The West Chester Growers Market reminds me of the Little Engine That Could. Most farmers markets have closed up shop by November, but this one just keeps going. And there’s still good stuff left! Stuff like apples, beets, broccoli, cauliflower, greens, potatoes, mushrooms, and carrots. And then there’s the honey, pasta, baked goods, soap, and meat. (Told you there was good stuff!)
I stopped by the market on Saturday to buy some sweet potatoes, and decided to pick up a squash for Thanksgiving dinner as well. My plan was to grab a butternut squash, but then I came across a vendor with seven or eight baskets of heirloom squashes. And that made my morning.
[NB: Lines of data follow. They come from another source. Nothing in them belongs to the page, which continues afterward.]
DFT results

mBEEF gives BaPb2Sc4O9 (R-3m) an electron effective mass m* of 0.38 m_e.

DFT (PBEsol) predicts that MgAgCl3 (R-3) has an electron effective mass m* of 0.32 m_e.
O6 Ru1 Te1 Tl1(11-20) (space group P312, trigonal), d_slab = 7.9 Å by HSE06 -> maximum local spin moment 1.641 μ_B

DFT results

| formula | symmetry | theory | result |
|---|---|---|---|
| Nd2(C2O4)(HPO3)2·4H2O | P-1 | r²SCAN | mean Bader basin volume (Nd) 16.0 Å³; mean Bader basin volume (H) 3.6 Å³; mean Bader basin volume (C) 5.0 Å³; mean Bader basin volume (P) 3.7 Å³; mean Bader basin volume (O) 17.3 Å³ |
| Ba3ScBi3 | Cmce | r2SCAN shifted to the HSE06 gap + SOC | refractive index at long wavelengths 3.10; electronic permittivity 9.64; refractive index at 589 nm 3.57; birefringence at long wavelengths 0.157; birefringence at 589 nm 0.345; onset of direct absorption at 1 per μm 1.11 eV |
| beta-tridymite SiO2 | P63/mmc | r²SCAN | electron density of states mass 0.61 m_e; effective density of conduction states at 300 K 1.2e+19 per cm³; distance to the next conduction band 1.79 eV; hole mass 2.1 m_e; hole density of states mass 9.7 m_e; effective density of valence states at 300 K 7.5e+20 per cm³ |
| BaCaCuGe3 | Fmmm | r²SCAN | absorption of a small sphere in water (400 to 700 nm) 13 μm²/μm³; absorption of a small sphere in water (700 to 1350 nm) 4.6 μm²/μm³ |
| Mg2NiIr3Si4 | P-4m2 | r²SCAN | elastic constant (C11) 207 GPa; elastic constant (C12) 134 GPa; elastic constant (C13) 142 GPa; elastic constant (C33) 301 GPa; elastic constant (C44) 51.1 GPa; elastic constant (C66) 71.4 GPa |
| LiSr2(CN2)Br3 | Fd-3m | r²SCAN | gap slope with pressure 85.6 meV/GPa; computed gap slope with log volume -3.49 eV; computed least direct gap slope with log volume -3.50 eV; hydrostatic bulk modulus 40.8 GPa |
| UTiNb2O10 | Fddd | r²SCAN | field gradient Vzz (U) 74.0 ×10²¹ V/m²; field gradient's asymmetry (U) 0.13; field gradient Vzz (Ti) -3.76 ×10²¹ V/m²; field gradient's asymmetry (Ti) 0.61; quadrupole coupling size (Ti) 22.4 MHz; highest NQR line (Ti) 4.62 MHz |
| Zr2PdSb | P21/m | r²SCAN | states at the Fermi level per eV per atom of its element (Zr 4d) 1.02; states at the Fermi level per eV per atom of its element (Pd 4d) 0.22; states at the Fermi level per eV per atom of its element (Sb 5s) 0.010; states at the Fermi level per eV per atom of its element (Sb 5p) 0.088 |
| Sr2ZrGeS5 | Cmc21 | r²SCAN | electron density of states mass 1.6 m_e; effective density of conduction states at 300 K 5e+19 per cm³; distance to the next conduction band 0.03 eV; hole mass 0.97 m_e; hole density of states mass 1.5 m_e; effective density of valence states at 300 K 4.6e+19 per cm³ |
| Zr6CoAl2 | P-62m | r²SCAN | states at the Fermi level per eV per atom of its element (Zr 4d) 1.07; states at the Fermi level per eV per atom of its element (Co 3d) 0.57; states at the Fermi level per eV per atom of its element (Al 3p) 0.37 |
| PaTe2Cl2 | C2/m | r2SCAN+rVV10 | field gradient Vzz (Cl) 5.05 ×10²¹ V/m²; field gradient's asymmetry (Cl) 0.82; quadrupole coupling size (Cl) 9.98 MHz; highest NQR line (Cl) 5.53 MHz |
| Zr3Co6Ge2 | Im-3m | r²SCAN | electrons per atom (filled shells, Zr 4d) 3.2; band centre from the Fermi level (filled shells, Zr 4d) -2.26 eV; electrons per atom (filled shells, Co 3d) 7.8; band centre from the Fermi level (filled shells, Co 3d) -2.58 eV; electrons per atom (filled shells, Ge 4s) 1.4; band centre from the Fermi level (filled shells, Ge 4s) -9.82 eV |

Disclaimer: I’m not a squash expert; I usually stay in the safe zone of butternut or acorn. But when faced with seven or eight baskets of heirloom squashes, what’s a girl to do? Branch out. After a lot of question-asking, I landed on the Lower Salmon River squash. The sign on the basket said that that the variety was found in Idaho, and since there will be several Idahoans at the Thanksgiving table, it seemed like a natural fit. So I bought two – one for me, and one for Thanksgiving.
On the recommendation of the vendor, I roasted my Lower Salmon River squash. Success! Sprinkled with a little bit of Parmesan, it was truly excellent. The method below can be used for most kinds of squash, as long as the cooking time is varied to match the size and thickness of the squash. So go forth and be bold! Try a funky heirloom squash this Thanksgiving.
- 1 small Lower Salmon River squash (or another equally funky heirloom squash)
- olive oil
- salt & pepper
- grated parmesan cheese
- Preheat the oven to 350 F. Cut the squash in half or thirds, with pieces of about equal size. Scoop out and discard the seeds.
- Place the squash pieces in an ovenproof baking dish, cut side up. Add about a half inch of water to the bottom of the dish. Drizzle olive oil over the squash pieces. Sprinkle with salt and freshly-cracked pepper.
- Cover the dish loosely with foil, then bake for 45 minutes, or until the squash is fork-tender. Remove from the dish, and top with the grated cheese.